On 11/12/13 23:16, Cathal Garvey wrote:
With an average of 5 important sites and 50 less important site per person, it requires people to *remember* 55 totally different 20 character passwords.
If you could be assured of client-side salted-JS-hashing of the password prior to submitting it to the server, then you could in principal use the same password everywhere.
Who is providing the javascript? The site? The NSA? Then it can send a NIL-cipher that effectively transmits the single password in a recoverable way to the server. It would be unnoticable to the user.
This used to be the norm, but SSL made it easier first to store plains, and for (as the security concerns of break-ins became apparent) to store server-generated hashes. Yet many, perhaps most, services don't do their job correctly on the server-side. If it were still done client-side, a savvy user could make sure hashing were done correctly, and salted appropriately.

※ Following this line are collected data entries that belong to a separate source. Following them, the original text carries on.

First-principles data

Zn6S3Se2Te (P3m1), neutral Se vacancy (site 2 of 2), 36-atom cell, from the pure elements | r2SCAN+D3(BJ) | formation energy: 4.01 eV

DFT results

With r2SCAN+SOC, we obtain for a (001)-oriented surface of Rh₅Pt₂ (space group I4/mmm) (13.4 Å thick layer) an electronic DOS in a window of about ±0.2 eV centered on the Fermi energy of 1.298 states/eV per atom.
Calculations on the (110) surface of Y5Te (space group P4/mmm) (13.4 Å film) with rev-vdW-DF2 yield an electronic DOS in a window of about ±0.2 eV centered on the Fermi energy of 1.519 states/eV per atom.
With r2SCAN meta-GGA, we obtain for the (010) surface of AuAg3 (space group C2/m) (5.7 Å film) an electronic DOS in a window of about ±0.2 eV centered on the Fermi energy of 0.316 states/eV per atom.
Calculations on a (001)-oriented surface of Au₅Ag₂In₃ (space group C2/c) (7.7 Å thick layer) with DFT (PBEsol) yield an electronic DOS in a window of about ±0.2 eV centered on the Fermi energy of 0.381 states/eV per atom.
Calculations on Ni₃AgAl₄ (space group R3m) with DFT (PBEsol) yield an electronic DOS in a window of about ±0.2 eV centered on the Fermi energy of 0.859 states/eV per atom, a spin polarization P close to the Fermi level of -48.63 % and a maximum local spin moment of 0.624 Bohr magnetons.
Calculations on a (100)-oriented surface of Fe₄Co₃Pd (space group I4/mmm) (9.6 Å thick layer) with HISS yield an electronic DOS in a window of about ±0.2 eV centered on the Fermi energy of 0.205 states/eV per atom, a spin polarization P close to the Fermi level of 28.21 % and a maximum local spin moment of 3.430 Bohr magnetons.
With vdW-DF-C09, we obtain for Nb2B3 (space group Cmcm) an electronic DOS in a window of about ±0.2 eV centered on the Fermi energy of 0.283 states/eV per atom.
Calculations on the (010) surface of Ru4Ni (space group Immm) (5.5 Å film) with DFT (PBEsol) yield an electronic DOS in a window of about ±0.2 eV centered on the Fermi energy of 1.647 states/eV per atom.
With MS1, we obtain for a slab cut parallel to the (001) plane of PtCu₂ (approximately 11 Å thick, with Fe on the outermost Cu sites) an electronic DOS in a window of about ±0.2 eV centered on the Fermi energy of 0.573 states/eV per atom, a spin polarization P close to the Fermi level of -31.89 % and a maximum local spin moment of 3.427 Bohr magnetons.
With HISS, we obtain for YMn4Si2 (space group Cmmm) an electronic DOS in a window of about ±0.2 eV centered on the Fermi energy of 0.378 states/eV per atom.
With HSE06 hybrid DFT, we obtain for full-Heusler HfNi2Sn (space group Fm-3m) an electronic DOS in a window of about ±0.2 eV centered on the Fermi energy of 0.313 states/eV per atom and a mean magnitude of the group velocity on the Fermi surface of 5.746 10⁵ m/s.
Calculations on a (100)-oriented surface of LaRhNiSnAs (space group P4/nmm) (8.6 Å thick layer) with DFT-LDA yield an electronic DOS in a window of about ±0.2 eV centered on the Fermi energy of 0.770 states/eV per atom.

DFT results

r2SCAN+SOC run on Ti4MoIr3 [I4/mmm], neutral vacant Ir site (site 1 of 2), 32-atom cell finished: near-Fermi-level density of states (DOS, window half-width ≈ 0.4 eV) = 0.518 states/eV per atom
DFT-PBEsol run on Ti2Cr2Al7Ga5 [I-42m] finished: near-Fermi-level density of states (DOS, window half-width ≈ 0.4 eV) = 0.454 states/eV per atom, spin polarisation near the Fermi level = 6.55 %, maximum local spin moment = 1.775 Bohr magnetons
r2SCAN+D3(BJ) run on Sc8C3NS3 [R-3m], neutral vacant C site, 30-atom cell finished: near-Fermi-level density of states (DOS, window half-width ≈ 0.4 eV) = 0.376 states/eV per atom
DFT-r2SCAN run on MgInBi [Pnma] finished: near-Fermi-level density of states (DOS, window half-width ≈ 0.4 eV) = 0.216 states/eV per atom
OFR2 run on NiAs-type aluminium arsenide [P6_3/mmc], Ta incorporated on the Al sublattice, 1 in 18 finished: near-Fermi-level density of states (DOS, window half-width ≈ 0.4 eV) = 0.226 states/eV per atom
GAM run on TiNbZn4 [F-43m], neutral Ti-on-Nb antisite, 24-atom cell finished: near-Fermi-level density of states (DOS, window half-width ≈ 0.4 eV) = 1.011 states/eV per atom
DFT-HSE06 run on Pd3InAs [P1], Ge incorporated on the In sublattice (site 1 of 2), 1 in 6 finished: near-Fermi-level density of states (DOS, window half-width ≈ 0.4 eV) = 0.295 states/eV per atom
r2SCAN+D3(BJ) run on TaWS2Se2 [P3m1], neutral vacant Se site (next to 3 Ta), 24-atom cell finished: near-Fermi-level density of states (DOS, window half-width ≈ 0.4 eV) = 0.188 states/eV per atom
rev-vdW-DF2 run on PdGeS4 [P2/m] finished: near-Fermi-level density of states (DOS, window half-width ≈ 0.4 eV) = 0.135 states/eV per atom
r2SCAN+rVV10 run on La2PtCu3Al4 [C222], Sn incorporated on the Al sublattice (site 2 of 3), 1 in 12 finished: near-Fermi-level density of states (DOS, window half-width ≈ 0.4 eV) = 0.567 states/eV per atom
HISS run on La3Y5S8 [R-3m] finished: near-Fermi-level density of states (DOS, window half-width ≈ 0.4 eV) = 0.394 states/eV per atom
HSEsol run on Pd2In [C2/m] finished: near-Fermi-level density of states (DOS, window half-width ≈ 0.4 eV) = 0.248 states/eV per atom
Computed values

compound, space group, case, functional, cell volume per atom [Å³/atom], lab value
HfNbW2Si2, Amm2, -, HISS, 15.9, -
Ta6O, C2/m, at 3 GPa, r2SCAN, 16.1, -
LaPt5, R3m, -, PBEsol, 17.7, LaPt5 (P6/mmm): volume 18.42 Å³/atom (diffraction)
UHg2, P6/mmm, -, LDA, 21.2, volume 23.00 Å³/atom (diffraction)
Zr4ZnC2Bi, P-6m2, +2% biaxial strain in the (10-10) plane, MACE-MPA-0 (machine-learned potential), 18.4, -
ordered AlAs0.4Sb0.6, R-3m, -2% axial strain in the [0001] direction, r2SCAN, 21.2, -
Ti2SnSe6, P-31m, under 1 GPa, r²SCAN+D3(BJ), 22.8, -
ordered In0.5Al0.25Ga0.25P0.5As0.5, P1, -, PBEsol, 24.0, -
AsAl3N2P2, P3m1, -, PBEsol, 15.6, -
TiTa2Mo, Pm-3m, -, EAM (force field), 17.3, -
ordered CdMnS0.5Se1.5, P1, +1.2% axial strain in the [001] direction, PBEsol, 24.9, -
ordered AlGaS2.5Se0.5, C2, ε_biax = -0.75% in the (001) plane, r2SCAN, 18.0, -
ordered Mg0.5Cd0.25Zn0.25S, P3m1, "ordered, space group P3m1, 40% unlike pairs", HSE06, 22.7, -
Fe4Sb4Se3S, P1, at 5 GPa, PET-OMAD-S (machine-learned potential), 16.5, -
ordered GaSbP1.25As0.75, Pmm2, -, PBEsol, 21.3, -
Pd5AuP, P4/mmm, -, PBEsol, 14.9, -
ScTaS4, P2/m, +1.6% biaxial strain in the (100) plane, LDA, 19.7, -
LaSc3Co4Ge2Si2, I4mm, -1% biaxial strain in the (001) plane, SevenNet-0 (machine-learned potential), 17.0, -
HgTa2O6, P42/mnm, -1.5% biaxial strain in the (001) plane, r2SCAN, 12.6, -
Cs3Au2I, C2/c, -, PET-MAD-S 1.6 (machine-learned potential), 50.6, -
Tl2Te, P-3m1, ε_biax = +1.5% in the (0001) plane, r2SCAN, 36.6, "unstrained Tl2Te (C2/c): volume 32.68 Å³/atom (293 K, diffraction)"
Zn3SnSi2O8, C2/m, -, r2SCAN, 12.6, -
Pt2ZnGe2, P-3m1, -, r2SCAN, 16.8, -
Ca2LaAgSe4, Cmmm, -, PBEsol, 25.4, -
Cu4ZnSn, C2/m, -, PBEsol, 13.5, -
NiPdSi, P4/nmm, -, PBEsol, 13.6, -
ZrSnSSe3, Cm, ε_biax = -0.8% in the (100) plane, HSE06+D3(BJ), 23.6, -
RaCrSeO6, P312, under 6 GPa, PBEsol, 13.4, -
MgZnLa2Ge2, Immm, -, PBEsol, 23.3, -
atokite (Pd3Sn), -, ε_biax = -3% in the (001) plane, LAK, 16.9, unstrained Pd3Sn (Pm-3m): volume 15.61 Å³/atom (diffraction)
NbRu4Al3, Cmmm, -, PET-MAD-S 1.6 (machine-learned potential), 13.9, -
K2HfRuO6, Fm-3m, -, MACE-MPA-0 (machine-learned potential), 13.1, -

Calculated properties

SnCuAg2 [P3m1, no. 156] | PET-OMat-S (machine-learned potential) | stiffness matrix element C44: 10.61 GPa | Poisson's ratio (Hill): 0.439 | polycrystalline longitudinal elastic wave velocity v_l: 3.139 km s⁻¹ | polycrystalline transverse sound velocity: 1.037 km s⁻¹ | Debye temperature Θ_D from the average sound velocity: 132.6 K
ZnMgO2 [P3m1, no. 156] | RPBE+D3 | calculated VBM–CBM gap: 1.86 eV; vs experiment: Mg0.5Zn0.5O (alloy): band gap = 4.5 eV (film, metastable solid solution)
Bi2Mg2Ba [P-3m1, no. 164], uniaxial [0001] strain of +2.4%, laterally clamped | PBE | calculated lowest direct bandgap: 0.614 eV
GaAlAg2S4 [I-4, no. 82] | PBE0@PBE | calculated lowest direct bandgap: 3.266 eV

Formula & Space group & System & Functional & Remark & Result \\
\hline
Y2Pt & Pnma, #62 & (100) in-plane biaxial strain of -1% & PET-MAD-S 1.6 (machine-learned potential) & - & E_strain 1.730 meV/atom; average in-plane stress (σ_xx + σ_yy)/2 (tensile > 0) -1.119 GPa \\
CdHg2Te3 & P-3m1 & - & PBEsol & - & formation energy per atom -0.1 eV atom⁻¹ \\
NpBr3 & P6_3/m, #176 & - & PBEsol+U & - & highest spin magnetic moment among all atomic sites 4.053 μB \\
NbMoCN & P3m1, #156 & - & PET-OMat-S (machine-learned potential) & - & G_VRH 194.1 GPa; Young's modulus (Voigt–Reuss–Hill average) 483.0 GPa; elastic stiffness constant C11 533.2 GPa; elastic stiffness constant C12 180.6 GPa; elastic stiffness constant C13 180.5 GPa; elastic stiffness constant C33 709.0 GPa \\
Al4NP2Sb & P3m1 & - & PET-OMat-S (machine-learned potential) & without LO-TO splitting & ω_max(Γ) 683 cm^-1 \\
VRu & Imma, #74 & - & BEEF-vdW & doubtful: it includes the strain energy of another functional's geometry & formation energy per atom -0.2 eV atom⁻¹ \\
ZrPt3Ge2Si2 & Pm & on the lattice of ZrNi3Ge2Si2 & r²SCAN & - & mean nearest-neighbor separation 2.446 angstrom; average Pt-site bond length (first coordination sphere) 2.593 angstrom \\
Pt7In & Fm-3m & - & r²SCAN & doubtful & mean density of states in a window of roughly ±0.2 eV centred on E_F 1.044 states/eV per atom \\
| Crystal | Symmetry | Functional | Formation enthalpy [eV atom⁻¹] |
|---|---|---|---|
| C16MgTa8Zr7 | P-1, #2 | r²SCAN | -0.81 |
sulvanite Cu3VS4 (space group P-43m) | the study of doping limits (r2SCAN, against HSE06's band edges) | upper limit of the Fermi level under n-type doping, measured down from the CBM -0.07 eV | E_F − E_V at the p-type doping limit -0.59 eV | larger of the n-type and p-type doping limits -0.07 eV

r²SCAN predicts that Zr3CoAs2 (zirconium cobalt arsenide) in Pnma has a volume of 18.0 Å³ per atom.

r²SCAN+rVV10 gives KHTe2O6F2 in P-1 a volume of 15.2 Å³ per atom.

r²SCAN gives Rb3Ni2Se4 (rubidium nickel selenide) in C2 a volume of 30.9 Å³ per atom.

r²SCAN+rVV10 predicts that RaAgBiTe3 in Cmcm has a volume of 33.7 Å³ per atom.

r²SCAN+rVV10 gives Mo3Ir3Ga in P63/m a volume of 14.6 Å³ per atom.

r²SCAN gives intermetallic PdPt3Pb4 in P-62m a volume of 23.1 Å³ per atom.

r²SCAN gives Ti3PtN (titanium platinum nitride) in Pm-3m a volume of 13.6 Å³ per atom.

r²SCAN predicts that intermetallic Pd2TlPb3 in Fmm2 has a volume of 23.3 Å³ per atom.

r²SCAN gives L21 Co2FeGa a volume of 11.4 Å³ per atom. As measured, it has a volume of 11.80 Å³/atom (diffraction).

r²SCAN predicts that MgScAlSe4 (magnesium scandium aluminum selenide) in P4_122 has a volume of 23.3 Å³ per atom.

r²SCAN+rVV10 predicts that MgBeTe2 (magnesium beryllium telluride) in Pna2_1 has a volume of 27.6 Å³ per atom.

r²SCAN gives BaPbScTaO6 in R3m a volume of 13.8 Å³ per atom.

HSE06 predicts that La7BiTi8Sb8O48 in P312 has a volume of 13.5 Å³ per atom.

r²SCAN predicts that intermetallic TaW in Fd-3m has a volume of 16.8 Å³ per atom.

r²SCAN predicts that Sr4Zn4Ge19 in I-43m has a volume of 22.1 Å³ per atom.

r²SCAN+rVV10 predicts that Ta11SeS4 in C2/m (non-spin-polarized) has a volume of 17.2 Å³ per atom.

r²SCAN gives Mn2Sb (manganese antimonide) in Cmcm a volume of 18.9 Å³ per atom. Experiment gives Mn2Sb (P4/nmm) a volume of 18.17 Å³/atom (diffraction).

r²SCAN+rVV10 predicts that CsGa3Te4 (cesium gallium telluride) in Cmmm has a volume of 34.2 Å³ per atom.

r²SCAN+rVV10 predicts that BiCdSbO6 in P4_2nm has a volume of 12.9 Å³ per atom.

r²SCAN+rVV10 gives Rb16K15InO8Cl16 in Cm a volume of 29.9 Å³ per atom.

r²SCAN gives HfZr2O6 (hafnium zirconium oxide) in Pca2_1 a volume of 11.3 Å³ per atom.

r²SCAN gives perovskite YGaO3 a volume of 11.0 Å³ per atom.

r²SCAN+U gives YCuO2 in P21/m a volume of 15.7 Å³ per atom.

r²SCAN+rVV10 predicts that Ba3(O2)7 in C2/m has a volume of 16.7 Å³ per atom.

PBEsol predicts that Ta3AsS6 in P63/mcm has a volume of 18.4 Å³ per atom.

r²SCAN predicts that Mg5Ta4O15 (magnesium tantalum oxide) in P3 has a volume of 10.9 Å³ per atom.

r²SCAN predicts that Co2ZrGe (cobalt zirconium germanide) in Fm-3m has a volume of 13.7 Å³ per atom.

HSE06 gives Na3VCl6 (sodium vanadium chloride) in C2 a volume of 25.7 Å³ per atom.

r²SCAN predicts that intermetallic Pd2Bi3 in P6_3/mmc has a volume of 24.8 Å³ per atom.

r²SCAN gives CsLa(CO3)2 in C2/c a volume of 15.8 Å³ per atom.

r²SCAN gives antiperovskite Co3ZnC a volume of 10.3 Å³ per atom.

r²SCAN predicts that K2Cu2TiS4 (potassium copper titanium sulfide) in P4_2/mcm has a volume of 21.9 Å³ per atom.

{"compound": "ordered Zr0.2Ti0.8", "space_group": "I4/m", "method": "DFT (r2SCAN)", "Bader volume averaged over Zr sites [Å³]": 22.9, "Bader volume averaged over Ti sites [Å³]": 17.2}
{"compound": "TaFeRu2", "space_group": "P4/mmm", "system": "99Ru Mössbauer parameters", "method": "DFT (r2SCAN)", "Ru Mössbauer shift δ (w.r.t. Ru metal) [mm/s]": -0.13, "eQV_zz(Ru) [mm/s]": -0.23, "electric field gradient V_zz at Ru [×10²¹ V/m²]": -3.01, "Ru-site field-gradient asymmetry parameter": 0.00}
{"compound": "Mo3Ir", "space_group": "Pm-3n", "method": "DFT (r2SCAN)", "second-order elastic constant C11 [GPa]": 538, "second-order elastic constant C12 [GPa]": 180, "second-order elastic constant C44 [GPa]": 88.7}
{"compound": "Ti5NbC5", "space_group": "C2/m", "method": "DFT (r2SCAN)", "second-order elastic constant C44 [GPa]": 149, "second-order elastic constant C55 [GPa]": 169, "second-order elastic constant C66 [GPa]": 153, "second-order elastic constant C15 [GPa]": -8.7, "second-order elastic constant C25 [GPa]": 2.3, "second-order elastic constant C35 [GPa]": 7.1}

{"formula": "Ba2BiO", "sg": "#87", "xc": "DFT-PBE", "heat of formation [eV/atom]": -1.8}
{"formula": "NaLuHf2O6", "sg": "Pmc21", "xc": "r²SCAN+rVV10", "heat of formation [eV/atom]": -3.6}
{"formula": "Cs3S3Sb", "sg": "#161", "xc": "HSEsol", "heat of formation [eV/atom]": -1.1}
{"formula": "NaErS2", "sg": "R-3m", "xc": "rev-vdW-DF2", "heat of formation [eV/atom]": -2.0}
{"formula": "CrCuF8", "sg": "#2", "xc": "r²SCAN+U", "heat of formation [eV/atom]": -2.0}
{"formula": "CuNiO2", "sg": "R-3m", "xc": "DFT-r2SCAN", "heat of formation [eV/atom]": -0.9}
{"formula": "KRuF6 (potassium hexafluororuthenate(V))", "sg": "#166", "xc": "DFT-r2SCAN", "heat of formation [eV/atom]": -2.4}
{"formula": "LaRuCuGa3", "sg": "P-6m2", "xc": "DFT-r2SCAN", "heat of formation [eV/atom]": -0.4}
{"formula": "MnFeO2(OH)2", "sg": "P21", "xc": "DFT-r2SCAN", "heat of formation [eV/atom]": -1.6}
{"formula": "AlP (aluminum monophosphide)", "sg": "#39", "xc": "r²SCANh", "heat of formation [eV/atom]": -0.7, "observed": "AlP (F-43m): formation enthalpy = -39.8 kcal/mol, or -0.863 eV/atom (298 K)"}
{"formula": "V2(SO4)3 (divanadium trisulfate)", "sg": "#1", "xc": "r²SCAN+rVV10", "heat of formation [eV/atom]": -1.8}
{"formula": "elpasolite F6KRb2V", "xc": "r²SCAN+U", "heat of formation [eV/atom]": -3.2}
{"formula": "delafossite AgLuO2", "sg": "R-3m", "xc": "DFT-r2SCAN", "heat of formation [eV/atom]": -2.5}
{"formula": "BeH3S4Sc", "sg": "#1", "xc": "r²SCAN+rVV10", "heat of formation [eV/atom]": -0.9}
{"formula": "Li2BeF4", "sg": "R-3", "xc": "r²SCAN+rVV10", "heat of formation [eV/atom]": -3.4, "observed": "formation enthalpy = -2274 kJ/mol (298 K)"}
{"formula": "IrLaO6Sc", "sg": "#12", "xc": "DFT-r2SCAN", "heat of formation [eV/atom]": -2.4}
{"formula": "Pb2ZnF6", "sg": "P21/c", "xc": "DFT-HSE06", "heat of formation [eV/atom]": -2.4}
{"formula": "O7Te3", "sg": "#5", "xc": "DFT-r2SCAN", "heat of formation [eV/atom]": -0.9}
{"formula": "HgRb2", "sg": "#225", "xc": "DFT-PBE", "heat of formation [eV/atom]": -0.1}
{"formula": "SrCo2B2", "sg": "I4/mmm", "xc": "DFT-r2SCAN", "heat of formation [eV/atom]": -0.3}
{"formula": "Cl3CrK", "sg": "#14", "xc": "r²SCAN+U+rVV10", "heat of formation [eV/atom]": -1.7, "observed": "Cl3CrK (phase not stated): formation enthalpy = -203.7 kcal/mol"}
{"formula": "AlSc2Si2", "sg": "#55", "xc": "DFT-r2SCAN", "heat of formation [eV/atom]": -0.7}
{"formula": "Ir2SbAsTe2", "sg": "Pc", "xc": "DFT-r2SCAN", "heat of formation [eV/atom]": -0.5}
{"formula": "CGaHfTa", "sg": "#160", "xc": "DFT-PBEsol", "heat of formation [eV/atom]": -0.7}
Computed values

GaSbTe (Pbam) | r²SCAN+D4 | heat of formation: -0.29 eV atom⁻¹
BaLuCuSe3 (Cmcm) | DFT-r2SCAN | heat of formation: -1.80 eV atom⁻¹
In8Ga24BiP31 (R3m) | r²SCANh | heat of formation: -0.46 eV atom⁻¹
rhodium molybdenum telluride (RhMoTe4) (C2/m) | r²SCAN+D4 | heat of formation: -0.34 eV atom⁻¹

Don't assume people will do anything intelligent. Tehy won't! We should protect people even when they try to do stupid things. Security and privacy must be standard and be reliable to be trusted upon.
The world needs to forget passwords as remote identification and move on to client certificates. Preferably, a separate client certificate for each site. It takes only a small browser plug in to make it easy.
Ideally yes we'd all use unique certs for everything, but then we'd be tied to our particular browsers. You could make this work with a well-implemented browser sync agent, but what about users of pathetic platforms that don't support trustworthy browsers (iPhone, Nokia)?
You hit the nail on the head. A reliable syncing agent provides the seamless user experience and protects against a loss of a private key (that's needed to prove ownership of the certificate). Browsers that don't support this syncing will find themselves as roadkill of the ubiquitous encryption age. They will adapt or die. Regards, Guido.